_HOW TO COMPLETE THIS TASK:_ Could you set down exactly the lines that start at the one containing "Cu -0.036 2.529 9.227" and end at the final line of the material below?

_DATA EXTRACT:_
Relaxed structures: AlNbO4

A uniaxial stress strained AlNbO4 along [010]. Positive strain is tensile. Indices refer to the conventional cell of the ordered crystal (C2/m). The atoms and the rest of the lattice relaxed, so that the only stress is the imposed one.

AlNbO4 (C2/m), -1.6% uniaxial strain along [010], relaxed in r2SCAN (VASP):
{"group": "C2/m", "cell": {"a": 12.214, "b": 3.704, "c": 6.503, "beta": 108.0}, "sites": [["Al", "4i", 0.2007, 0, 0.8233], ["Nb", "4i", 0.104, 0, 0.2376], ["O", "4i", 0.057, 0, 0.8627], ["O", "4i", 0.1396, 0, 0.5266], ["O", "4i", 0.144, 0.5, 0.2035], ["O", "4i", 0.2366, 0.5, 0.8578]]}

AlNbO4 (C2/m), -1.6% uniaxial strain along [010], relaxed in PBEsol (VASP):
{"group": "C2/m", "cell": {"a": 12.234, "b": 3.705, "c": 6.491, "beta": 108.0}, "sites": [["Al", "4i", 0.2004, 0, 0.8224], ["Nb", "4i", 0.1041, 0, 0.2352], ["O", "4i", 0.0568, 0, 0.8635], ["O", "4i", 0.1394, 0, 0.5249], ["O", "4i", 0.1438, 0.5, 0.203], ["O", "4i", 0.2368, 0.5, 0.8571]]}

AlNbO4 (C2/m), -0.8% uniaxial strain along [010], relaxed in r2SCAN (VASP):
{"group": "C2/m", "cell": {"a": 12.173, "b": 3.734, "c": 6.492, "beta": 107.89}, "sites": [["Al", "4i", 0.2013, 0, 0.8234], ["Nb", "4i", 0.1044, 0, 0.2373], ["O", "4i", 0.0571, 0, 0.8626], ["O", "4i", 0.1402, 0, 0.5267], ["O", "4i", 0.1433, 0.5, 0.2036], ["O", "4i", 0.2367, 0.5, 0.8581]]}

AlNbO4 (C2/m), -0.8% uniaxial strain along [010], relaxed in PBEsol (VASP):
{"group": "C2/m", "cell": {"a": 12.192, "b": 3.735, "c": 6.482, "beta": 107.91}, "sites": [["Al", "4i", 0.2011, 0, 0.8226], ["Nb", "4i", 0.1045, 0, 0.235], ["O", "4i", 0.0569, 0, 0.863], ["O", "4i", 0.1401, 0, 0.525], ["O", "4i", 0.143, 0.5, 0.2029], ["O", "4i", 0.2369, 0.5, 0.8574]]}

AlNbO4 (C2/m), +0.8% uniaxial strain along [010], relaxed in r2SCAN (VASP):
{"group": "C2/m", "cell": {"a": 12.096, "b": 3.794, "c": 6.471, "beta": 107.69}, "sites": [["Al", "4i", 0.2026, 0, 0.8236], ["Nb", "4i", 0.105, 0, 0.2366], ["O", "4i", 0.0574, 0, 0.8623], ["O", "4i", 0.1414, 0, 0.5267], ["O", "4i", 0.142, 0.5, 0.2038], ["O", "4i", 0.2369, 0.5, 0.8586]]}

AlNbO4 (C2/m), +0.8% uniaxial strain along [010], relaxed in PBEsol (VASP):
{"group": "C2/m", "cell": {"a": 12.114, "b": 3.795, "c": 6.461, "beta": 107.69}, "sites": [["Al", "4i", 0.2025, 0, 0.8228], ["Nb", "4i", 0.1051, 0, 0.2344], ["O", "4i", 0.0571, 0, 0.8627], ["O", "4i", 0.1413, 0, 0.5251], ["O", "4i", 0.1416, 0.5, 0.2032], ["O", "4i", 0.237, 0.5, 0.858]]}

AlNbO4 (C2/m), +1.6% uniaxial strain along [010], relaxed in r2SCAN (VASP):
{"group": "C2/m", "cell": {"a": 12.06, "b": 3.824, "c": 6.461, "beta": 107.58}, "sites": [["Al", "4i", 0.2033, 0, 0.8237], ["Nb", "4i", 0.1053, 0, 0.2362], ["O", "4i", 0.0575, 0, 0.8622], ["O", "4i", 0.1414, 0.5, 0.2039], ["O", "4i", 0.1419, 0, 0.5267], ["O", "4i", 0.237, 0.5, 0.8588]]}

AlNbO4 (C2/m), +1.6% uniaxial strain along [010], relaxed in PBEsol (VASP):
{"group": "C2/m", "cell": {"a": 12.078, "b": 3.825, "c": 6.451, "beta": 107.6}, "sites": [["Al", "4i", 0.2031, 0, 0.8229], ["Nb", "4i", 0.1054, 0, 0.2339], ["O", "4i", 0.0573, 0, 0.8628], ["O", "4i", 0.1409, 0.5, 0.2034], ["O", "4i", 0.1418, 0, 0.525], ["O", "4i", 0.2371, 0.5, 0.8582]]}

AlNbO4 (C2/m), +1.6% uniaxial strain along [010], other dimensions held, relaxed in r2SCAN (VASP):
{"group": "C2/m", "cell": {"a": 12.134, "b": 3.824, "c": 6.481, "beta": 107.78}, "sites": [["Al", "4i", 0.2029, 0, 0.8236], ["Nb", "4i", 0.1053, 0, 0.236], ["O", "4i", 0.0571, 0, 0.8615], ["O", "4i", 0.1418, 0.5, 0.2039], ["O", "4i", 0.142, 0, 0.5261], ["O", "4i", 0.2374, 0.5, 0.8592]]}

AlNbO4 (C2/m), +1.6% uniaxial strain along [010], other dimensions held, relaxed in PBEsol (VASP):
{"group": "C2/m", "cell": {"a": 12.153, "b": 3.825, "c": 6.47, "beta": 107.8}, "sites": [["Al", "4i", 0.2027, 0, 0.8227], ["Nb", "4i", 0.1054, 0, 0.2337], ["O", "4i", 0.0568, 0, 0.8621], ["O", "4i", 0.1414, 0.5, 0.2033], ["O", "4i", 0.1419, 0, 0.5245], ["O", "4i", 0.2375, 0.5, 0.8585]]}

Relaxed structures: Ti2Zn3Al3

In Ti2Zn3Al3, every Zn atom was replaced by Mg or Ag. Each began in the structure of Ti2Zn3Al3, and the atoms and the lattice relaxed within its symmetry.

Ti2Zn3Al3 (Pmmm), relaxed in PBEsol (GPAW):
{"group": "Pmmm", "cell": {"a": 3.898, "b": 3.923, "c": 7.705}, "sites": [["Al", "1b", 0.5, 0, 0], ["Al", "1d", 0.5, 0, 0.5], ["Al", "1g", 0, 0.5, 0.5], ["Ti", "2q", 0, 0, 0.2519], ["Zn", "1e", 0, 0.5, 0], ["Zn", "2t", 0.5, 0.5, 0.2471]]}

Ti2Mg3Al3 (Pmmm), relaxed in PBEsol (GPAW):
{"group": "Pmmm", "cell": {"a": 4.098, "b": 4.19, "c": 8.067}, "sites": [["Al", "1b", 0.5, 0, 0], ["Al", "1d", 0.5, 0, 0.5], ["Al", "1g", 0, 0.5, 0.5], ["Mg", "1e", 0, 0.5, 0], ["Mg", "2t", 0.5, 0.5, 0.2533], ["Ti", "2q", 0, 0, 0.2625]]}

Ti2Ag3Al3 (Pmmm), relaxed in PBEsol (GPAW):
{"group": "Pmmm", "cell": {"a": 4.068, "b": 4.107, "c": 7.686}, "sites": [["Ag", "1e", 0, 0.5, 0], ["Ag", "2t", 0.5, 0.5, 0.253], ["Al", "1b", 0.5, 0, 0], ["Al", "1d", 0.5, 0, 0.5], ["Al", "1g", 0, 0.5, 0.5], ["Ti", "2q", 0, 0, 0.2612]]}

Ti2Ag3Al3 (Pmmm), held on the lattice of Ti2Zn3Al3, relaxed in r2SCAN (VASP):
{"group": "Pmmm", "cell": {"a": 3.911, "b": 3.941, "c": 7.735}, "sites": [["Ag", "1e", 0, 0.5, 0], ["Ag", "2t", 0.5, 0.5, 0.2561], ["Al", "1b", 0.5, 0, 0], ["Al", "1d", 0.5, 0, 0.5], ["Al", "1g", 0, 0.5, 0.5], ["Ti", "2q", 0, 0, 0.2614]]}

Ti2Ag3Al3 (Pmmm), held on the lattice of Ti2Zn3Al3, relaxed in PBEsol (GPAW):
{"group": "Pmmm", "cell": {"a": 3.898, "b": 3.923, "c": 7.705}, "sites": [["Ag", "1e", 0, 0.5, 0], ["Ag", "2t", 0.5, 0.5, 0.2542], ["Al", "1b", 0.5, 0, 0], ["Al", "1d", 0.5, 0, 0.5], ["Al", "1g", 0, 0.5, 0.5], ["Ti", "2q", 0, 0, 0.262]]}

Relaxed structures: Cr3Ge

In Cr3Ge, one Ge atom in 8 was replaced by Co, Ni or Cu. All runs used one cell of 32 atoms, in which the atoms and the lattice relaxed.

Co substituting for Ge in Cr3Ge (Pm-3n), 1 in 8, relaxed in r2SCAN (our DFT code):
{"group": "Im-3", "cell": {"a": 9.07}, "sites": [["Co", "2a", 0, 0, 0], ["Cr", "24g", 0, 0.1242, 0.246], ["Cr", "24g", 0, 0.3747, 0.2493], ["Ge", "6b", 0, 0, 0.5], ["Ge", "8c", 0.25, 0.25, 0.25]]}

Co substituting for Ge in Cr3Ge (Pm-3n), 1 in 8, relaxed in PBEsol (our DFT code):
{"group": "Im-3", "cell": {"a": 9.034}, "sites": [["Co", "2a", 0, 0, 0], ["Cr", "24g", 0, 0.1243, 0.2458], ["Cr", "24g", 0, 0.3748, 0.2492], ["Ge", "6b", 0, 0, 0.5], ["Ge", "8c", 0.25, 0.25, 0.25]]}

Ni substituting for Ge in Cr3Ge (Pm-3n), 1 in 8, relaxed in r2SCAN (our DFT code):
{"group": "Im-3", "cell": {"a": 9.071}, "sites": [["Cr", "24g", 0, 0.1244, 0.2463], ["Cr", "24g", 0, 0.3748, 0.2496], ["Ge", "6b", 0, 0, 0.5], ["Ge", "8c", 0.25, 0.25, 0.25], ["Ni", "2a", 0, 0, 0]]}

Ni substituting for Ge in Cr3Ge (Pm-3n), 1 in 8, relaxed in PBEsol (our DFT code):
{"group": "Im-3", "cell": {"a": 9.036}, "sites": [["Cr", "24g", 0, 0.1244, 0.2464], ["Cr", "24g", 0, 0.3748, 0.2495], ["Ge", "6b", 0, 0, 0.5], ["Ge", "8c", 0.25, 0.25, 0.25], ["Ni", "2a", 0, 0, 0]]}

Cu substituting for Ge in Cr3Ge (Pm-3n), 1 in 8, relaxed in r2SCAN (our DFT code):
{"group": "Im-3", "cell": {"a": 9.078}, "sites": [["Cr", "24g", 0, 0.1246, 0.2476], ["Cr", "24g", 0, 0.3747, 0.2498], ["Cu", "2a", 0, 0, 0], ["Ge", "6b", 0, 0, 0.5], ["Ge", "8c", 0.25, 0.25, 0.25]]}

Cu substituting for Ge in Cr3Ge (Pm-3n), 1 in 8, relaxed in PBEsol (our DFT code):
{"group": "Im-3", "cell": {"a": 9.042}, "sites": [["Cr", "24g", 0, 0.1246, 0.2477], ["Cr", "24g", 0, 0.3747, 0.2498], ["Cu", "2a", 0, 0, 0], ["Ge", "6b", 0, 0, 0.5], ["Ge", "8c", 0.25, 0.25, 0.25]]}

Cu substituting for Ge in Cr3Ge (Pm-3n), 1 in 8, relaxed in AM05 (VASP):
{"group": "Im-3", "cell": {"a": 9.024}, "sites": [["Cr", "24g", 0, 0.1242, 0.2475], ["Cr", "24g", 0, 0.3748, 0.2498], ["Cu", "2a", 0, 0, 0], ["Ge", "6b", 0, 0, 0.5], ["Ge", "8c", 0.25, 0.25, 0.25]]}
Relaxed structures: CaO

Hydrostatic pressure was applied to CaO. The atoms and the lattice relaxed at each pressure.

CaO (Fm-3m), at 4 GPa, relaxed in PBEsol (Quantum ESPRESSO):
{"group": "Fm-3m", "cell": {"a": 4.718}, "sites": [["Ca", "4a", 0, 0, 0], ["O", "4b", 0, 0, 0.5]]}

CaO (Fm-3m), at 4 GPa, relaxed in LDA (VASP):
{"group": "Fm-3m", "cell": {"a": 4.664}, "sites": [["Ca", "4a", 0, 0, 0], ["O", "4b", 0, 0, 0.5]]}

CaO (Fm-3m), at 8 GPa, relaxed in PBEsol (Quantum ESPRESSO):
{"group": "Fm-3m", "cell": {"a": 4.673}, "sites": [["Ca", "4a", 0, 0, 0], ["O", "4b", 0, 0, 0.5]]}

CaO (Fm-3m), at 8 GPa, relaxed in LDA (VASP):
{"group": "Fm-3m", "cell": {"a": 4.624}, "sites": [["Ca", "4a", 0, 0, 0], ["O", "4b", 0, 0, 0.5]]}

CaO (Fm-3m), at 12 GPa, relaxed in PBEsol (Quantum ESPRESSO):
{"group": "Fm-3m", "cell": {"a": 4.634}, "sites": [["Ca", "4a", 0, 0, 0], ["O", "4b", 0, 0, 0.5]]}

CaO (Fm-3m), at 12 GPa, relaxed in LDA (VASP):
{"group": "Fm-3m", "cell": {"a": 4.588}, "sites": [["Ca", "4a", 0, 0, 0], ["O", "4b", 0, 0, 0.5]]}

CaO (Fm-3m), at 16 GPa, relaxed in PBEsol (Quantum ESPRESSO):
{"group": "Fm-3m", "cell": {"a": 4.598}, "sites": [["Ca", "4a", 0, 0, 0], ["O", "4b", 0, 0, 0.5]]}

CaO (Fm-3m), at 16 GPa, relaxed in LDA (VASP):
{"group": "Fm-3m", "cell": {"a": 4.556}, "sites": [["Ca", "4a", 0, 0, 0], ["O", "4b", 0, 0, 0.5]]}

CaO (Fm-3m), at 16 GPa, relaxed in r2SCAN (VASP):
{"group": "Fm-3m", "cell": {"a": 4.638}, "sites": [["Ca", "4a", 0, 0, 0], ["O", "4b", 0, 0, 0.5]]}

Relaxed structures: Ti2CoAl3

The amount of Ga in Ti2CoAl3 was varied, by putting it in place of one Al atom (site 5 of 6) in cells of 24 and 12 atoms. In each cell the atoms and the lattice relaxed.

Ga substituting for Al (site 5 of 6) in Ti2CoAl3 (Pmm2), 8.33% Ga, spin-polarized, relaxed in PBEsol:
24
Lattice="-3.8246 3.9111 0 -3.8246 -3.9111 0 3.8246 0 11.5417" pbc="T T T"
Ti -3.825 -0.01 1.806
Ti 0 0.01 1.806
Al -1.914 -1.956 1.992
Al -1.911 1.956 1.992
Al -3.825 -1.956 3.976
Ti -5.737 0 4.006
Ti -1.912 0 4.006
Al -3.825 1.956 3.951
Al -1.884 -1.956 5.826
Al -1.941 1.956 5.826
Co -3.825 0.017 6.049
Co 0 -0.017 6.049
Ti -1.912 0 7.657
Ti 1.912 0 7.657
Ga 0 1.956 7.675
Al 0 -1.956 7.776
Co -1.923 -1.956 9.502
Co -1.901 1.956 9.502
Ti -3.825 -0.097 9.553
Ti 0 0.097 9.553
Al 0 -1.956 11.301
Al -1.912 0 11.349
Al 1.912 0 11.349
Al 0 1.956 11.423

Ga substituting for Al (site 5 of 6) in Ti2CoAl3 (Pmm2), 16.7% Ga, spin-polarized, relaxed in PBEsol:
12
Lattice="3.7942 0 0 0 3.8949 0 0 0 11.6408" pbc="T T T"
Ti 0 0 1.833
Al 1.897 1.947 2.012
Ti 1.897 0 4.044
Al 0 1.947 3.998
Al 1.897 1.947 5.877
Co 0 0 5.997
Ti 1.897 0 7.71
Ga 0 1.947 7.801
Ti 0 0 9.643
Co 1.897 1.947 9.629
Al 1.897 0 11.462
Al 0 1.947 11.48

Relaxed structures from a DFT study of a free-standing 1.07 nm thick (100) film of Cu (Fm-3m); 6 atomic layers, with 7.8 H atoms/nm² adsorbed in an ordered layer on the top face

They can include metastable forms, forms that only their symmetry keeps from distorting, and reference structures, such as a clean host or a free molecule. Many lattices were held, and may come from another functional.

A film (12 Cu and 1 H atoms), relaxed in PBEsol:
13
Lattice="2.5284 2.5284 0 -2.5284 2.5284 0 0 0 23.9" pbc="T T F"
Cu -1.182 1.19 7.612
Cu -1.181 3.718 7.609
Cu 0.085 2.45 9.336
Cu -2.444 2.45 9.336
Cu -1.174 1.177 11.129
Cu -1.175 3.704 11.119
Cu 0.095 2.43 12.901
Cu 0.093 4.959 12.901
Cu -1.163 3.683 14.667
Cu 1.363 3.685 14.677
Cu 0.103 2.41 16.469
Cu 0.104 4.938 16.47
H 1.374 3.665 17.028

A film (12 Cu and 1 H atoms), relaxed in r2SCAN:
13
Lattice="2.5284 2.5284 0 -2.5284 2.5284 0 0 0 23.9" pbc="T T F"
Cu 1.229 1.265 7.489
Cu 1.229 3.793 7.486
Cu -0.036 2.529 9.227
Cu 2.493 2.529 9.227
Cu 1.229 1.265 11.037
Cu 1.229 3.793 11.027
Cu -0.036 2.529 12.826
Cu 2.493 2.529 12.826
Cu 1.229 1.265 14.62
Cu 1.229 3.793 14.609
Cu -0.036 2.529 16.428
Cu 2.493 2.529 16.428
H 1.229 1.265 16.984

_RESPONSE FOR THIS EXERCISE:_
Cu -0.036 2.529 9.227
Cu 2.493 2.529 9.227
Cu 1.229 1.265 11.037
Cu 1.229 3.793 11.027
Cu -0.036 2.529 12.826
Cu 2.493 2.529 12.826
Cu 1.229 1.265 14.62
Cu 1.229 3.793 14.609
Cu -0.036 2.529 16.428
Cu 2.493 2.529 16.428
H 1.229 1.265 16.984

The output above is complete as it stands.